ClickHouse / clickhouse-kafka-connect

ClickHouse Kafka Connector
Apache License 2.0
150 stars 42 forks source link

Add logging for cases when Kafka authentication for Consumer / Producer is wrong #379

Closed vladislav-bakanov closed 2 months ago

vladislav-bakanov commented 5 months ago

Hi! During the deployment in k8s Confluent Kafka Connect with this plugin I encountered problem with absolutely unclear logging.

Stack:

During the deployment I got an error, that is connected with connectivity to Clickhouse:

(org.apache.kafka.connect.runtime.distributed.DistributedHerder) [KafkaBasedLog Work Thread - kafka-connect.configs]
java.util.concurrent.ExecutionException: com.clickhouse.client.ClickHouseException: Connect to https://my-cloud-endpoint.europe-west4.gcp.clickhouse.cloud:8443 [my-cloud-endpoint.europe-west4.gcp.clickhouse.cloud/IP] failed: Read timed out, server ClickHouseNode [uri=https://my-cloud-endpoint.europe-west4.gcp.clickhouse.cloud:8443/sync_test, options={sslmode=STRICT}]@418320778

I thought that the problem is with connectivity to Clickhouse, but actually - problem is connected with settings of Kafka Producer and Kafka Consumer.

Connector couldn't connect to Kafka Consumer / Kafka Producer and after fix it eventually can connect to Clickhouse instance.

Can you please, add proper logging for this case. It'd save at least several days of my life... Than you in advance ❤️

Paultagoras commented 5 months ago

Hmm, that's interesting - I'll have to see if we can set that, we don't control the wider Connect framework though (where those settings are resolved)

vladislav-bakanov commented 5 months ago

If you need any additional context/help - don't hesitate to reach out to me

Paultagoras commented 5 months ago

Hi @vladislav-bakanov ! So oddly enough, when I mess around with the consumer/producer configs (but leave the connector property configured) it gives me the errors I'd expect. Do you happen to still have the logs from around that time? Or would it be possible to reproduce the issue and capture them?

vladislav-bakanov commented 5 months ago

@Paultagoras, I'd say, that truth is that problem is on Kafka Connect side, because it doesn't tell the user any information about the configuration of consumer and producer.

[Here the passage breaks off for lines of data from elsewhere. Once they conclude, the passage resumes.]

First-principles data

A (10-10) film of CaSn2 (about 12 Å thick, with Ga for the outermost Sn) was studied in LDA, where its work function Φ equals 4.21 eV.
Within RPA@r2SCAN, Pd$_4$TiV (C2/m) is found to have a ΔE$_{mix}$ vs. Immm VPd$_2$ and Immm TiPd$_2$ of -10.28 meV per atom.
Within MS1, CaCo$_2$Sn$_2$ (I4/mmm) is found to have a density of states N(E) averaged over approximately E$_F$ ± 0.2 eV of 0.378 states/eV per atom.
A neutral Zr-on-Hf antisite in Hf2Zr5NbN8 (P2/m) (32-atom cell, from the pure elements) was studied in r2SCAN+D3(BJ) (remark: doubtful: it includes the strain energy of another functional's geometry), where its formation energy equals -0.13 eV.
Within optB88-vdW, Ba$_3$In$_4$P$_4$Sr (I4mm) (remark: doubtful: it includes the strain energy of another functional's geometry) is found to have a ΔE$_{mix}$ vs. P4/nmm SrInP and P4/nmm BaInP of 10.76 meV per atom.
a (110)-oriented Bi$_2$MgSr$_2$ surface (Cmc2$_1$) (film 4.7 angstroms in thickness) was studied in r2SCAN+D3(BJ)-ATM, where its surface energy per unit area equals 0.69 J/m2.
A (001) film of Fe2AgS3 (about 11 Å thick, with Se for the outermost S) was studied in GGA-PBEsol (remark: doubtful), where its density of states N(E) averaged over approximately E$_F$ ± 0.2 eV equals 0.704 states/eV per atom, its spin polarisation in the vicinity of the Fermi level equals -0.35 % and its maximum local spin moment equals 2.276 μB.
The neutral V$_{Zn}$ defect (site 5 of 6) in MgO$_7$Zn$_6$ (R3m) (pure-element reservoirs, 42-atom supercell) was studied in HSE06 (remark: doubtful: it includes the strain energy of another functional's geometry), where its formation energy equals 7.16 eV.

There are several environment variables that should be specified for the Kafka Connect:

- CONNECT_SECURITY_PROTOCOL
- CONNECT_SASL_JAAS_CONFIG
- CONNECT_PRODUCER_SECURITY_PROTOCOL
- CONNECT_PRODUCER_SASL_MECHANISM
- CONNECT_PRODUCER_SASL_JAAS_CONFIG
- CONNECT_CONSUMER_SECURITY_PROTOCOL
- CONNECT_CONSUMER_SASL_MECHANISM
- CONNECT_CONSUMER_SASL_JAAS_CONFIG

Firstly I configured only:

- CONNECT_SECURITY_PROTOCOL
- CONNECT_SASL_JAAS_CONFIG
- CONNECT_PRODUCER_SECURITY_PROTOCOL

And started to receive error message, that I mentioned above, but after specifying other connection properties (special for Consume & Producer) - it started to work properly.

By this long description of the problem I meant: "May there be an option somehow to catch wrong connection properties within the Kafka Connect setup and raise an exception in this case by the Clickhouse driver, not by Kafka Connect service"

Do you happen to still have the logs from around that time?

Unfortunately no, logs are erased, but I can do my best to reproduce it once again, but a little bit later

Paultagoras commented 3 months ago

@vladislav-bakanov Unfortunately if this is related to the Kafka Connect configuration, it's out of our control - and in cloud environments (like Confluent Cloud or MSK) those environment values are actually obscured from us.

One thing I'd like to explore though - how did those properties prevent the connector from reaching ClickHouse? That ping failing looks like a valid error (though maybe that's what you mean, that Kafka Connect prevents it from working if it's improperly configured).

Paultagoras commented 2 months ago

Unfortunately this isn't something we can really log - it's part of the overall Kafka Connect framework (and whichever environment it lives in) so I'm going to close this. If that changes, I can reopen.